I took part in a discussion about happiness on Facebook, which gracefully reminded me about my own philosophy on the subject.

I don’t believe you find happiness in wealth or anything else in your surroundings. I believe you find it within yourself. When you find peace and harmony within yourself, you have found happiness, according to me. And this has nothing to do with external circumstances.

My comment was not met with cheers and salutes. Probably most of them thought me fuzzy and naïve. I can live with that.

The important thing is I got reminded about what happiness is, according to me, not others.

I have felt rather worn down lately and out of focus, a victim to circumstances, unavoidably buried under laundry, dishes, cleaning and day-job. Things have always been like this. Or rather the factual situation has always been like this. That is what life is: you have practical things to attend. It’s been about the same since I was eighteen and moved away from home.

What has differed over the years is my attitude towards it all. I can choose to see the good things or the hard and boring things.

I walked home enlightened. I would open the door to my home, seeing my two healthy boys I’m blessed with, meeting my darling husband who loves me, and being at peace with the mess and the noise.

Surprised I stood in the doorway; the house was empty, husband and boys out on an errand. Without telling me or leaving any note; the dishwasher unattended as well. The cloak of happiness started to scratch my skin.

Then I reminded myself that external circumstances do not matter. I still had two wonderful boys and a loving husband, even if they left and forgot to tell me. It is always a matter what I choose to see and remember. I’m not a victim of somebody else’s life and decisions.

Photo by: Alchemist-ph
Used under the Free Art License

2 comments:

shoreacres said...

How right you are. There are many people in the world who would like us to think we are victims - but we don't have to be.

I had to work through a bit of this myself. Decisions I made years ago mean I cannot quit working for a few years, yet. I am 65 - the time when most people begin to think of doing so.

Were I retired, I could write and write and write and write!
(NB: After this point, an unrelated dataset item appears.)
Calculated properties

gaseous Rh(OMe)3 (name: trimethoxorhodium) was studied in ωB97X-D3(BJ), where its zero-point energy correction equals 3.432 eV.
Within ωB97X-D3(BJ), gaseous WCp(CO)⁻ (singlet, anion of: carbonyl(cyclopentadienyl)tungsten) (remark: a ground state's spin is unsure; the ion may have a lower form) is found to have a zero-point energy correction of 2.483 eV.
Within ωB97X-D3(BJ), gaseous AsH2(SMe)⁻ (doublet, anion of: (methanethiolato)arsine) is found to have a zero-point energy correction of 1.412 eV, a lowest harmonic vibrational frequency of 58 cm⁻¹ and a maximum harmonic wavenumber ν̃_max of 3087 cm⁻¹.
gaseous Ru(chd)(CO)3⁺ (doublet, cation of: tricarbonyl(1,3-cyclohexadiene)ruthenium) was studied in ωB97X-D3(BJ), where its zero-point energy correction equals 4.142 eV.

And take a walk in the woods, and go for a trip. But it's not time to do so yet, and my real challenge is to say, "OK. This is my life. I still can chose how to live it.:

Désirée said...

Thank you.

It is good that you can feel content with your decisions earlier in life, because there sure is no way to change them. So many people become bitter about these things and stop living for real.

There are choices I would make different today than I did then, but I am twenty year wiser too, and there is still nothing I can do about it, so I just have to accept that my studies were the way they were at the time.